Verizon prevails in battle for MCI
- By Roseanne Gerin
- May 03, 2005
Verizon Communications Inc. emerged as the winner yesterday with a revised $8.5 billion bid in a crushing 11-week battle with Qwest Communications International Inc. for long-distance company MCI Inc.
MCI Inc. said Verizon's revised offer of $26 per share with $5.60 in cash and the greater of 0.5743 Verizon shares for every share of MCI common stock or Verizon shares valued at $20.40 was superior to that of Qwest's offer.
On April 21, Denver-based Qwest upped its offer to $30 a share in cash and stock with a clause protecting shareholders should its share fall before a deal was completed.
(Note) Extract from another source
Simulation summary

We ran DFT-HSE06 on SiF2 (Cmcm) and found that its computed smallest direct gap is 3.06 eV, its ρ is 1.88 g/cc and its energy above the lowest-energy combination of other phases is 201 meV per atom.
We ran DFT-HSE06 on Ca2CdSb2 (Pm) and found that its computed smallest direct gap is 0.49 eV.
When MgSnN2 (Pbam) is calculated with DFT-HSE06, the computed smallest direct gap is 2.13 eV, the ρ is 5.08 g/cc and the energy above the lowest-energy combination of other phases is 17 meV per atom. Experiment gives MgSnN2 (alloy, Fm-3m) a band gap of 2.3 eV.
When CdIn3SnP5 (C2221) is calculated with DFT-HSE06, the computed smallest direct gap is 1.29 eV.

Verizon first offered $6.7 billion for MCI in mid-February, and increased its offer twice in response to Qwest's countermoves to cast higher bids.
MCI's shareholders and regulatory authorities now must approve the deal. Verizon and MCI expect a shareholders vote to be held this summer. MCI's largest shareholders fought bitterly for the Ashburn, Va., company to accept Qwest's higher offer.
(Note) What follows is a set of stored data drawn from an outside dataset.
Calculated properties

Crystal, Symmetry, Case, Functional, V/N [Å^3/atom]
LiHgP, F4̄3m, +1% biaxial strain in the (111) plane, PET-MAD-S 1.6+D3(BJ) (machine-learned potential), 18.8
Hf₃TaNb₂C₆, P3̄m1, -2.4% biaxial strain in the (11-20) plane, PET-MAD-S 1.6 (machine-learned potential), 11.4
Ti₃WSi₈, Amm2, -1% uniaxial strain along [100], PET-OMAD-S (machine-learned potential), 13.8
HfAl, P4/mmm, -, DFT-PBE, 18.9
Mg5In, R32, -, DFT-r2SCAN, 22.4
Cs6OBr4, R-3c, -2.25% biaxial strain in the (10-10) plane, DFT-PBEsol, 40.5
RhCu, P3m1, -, MACE-MPA-0 (machine-learned potential), 13.3
In₈P₃As₂Sb₃, Pm, +3% biaxial strain in the (100) plane, DFT-PBEsol, 30.6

Both MCI and telecom analysts have said that Verizon's offer, despite being less in dollar value, would be better for MCI in that the New York company is financially stable with better prospects for growth. Qwest carries a high debt load and does not generate enough cash, they said.
The Verizon-Qwest bidding war over MCI started after SBC Communications Inc. of San Antonio, announced on Jan. 31 that it was buying AT&T Corp. of Bedminster, N.J., the country's largest long-distance carrier, for $16 billion.
MCI, formerly WorldCom Inc., emerged from bankruptcy in April 2004. It ranks No. 37 on the Washington Technology 2004 Top 100 list of federal prime contractors. The 2005 list will be released May 9.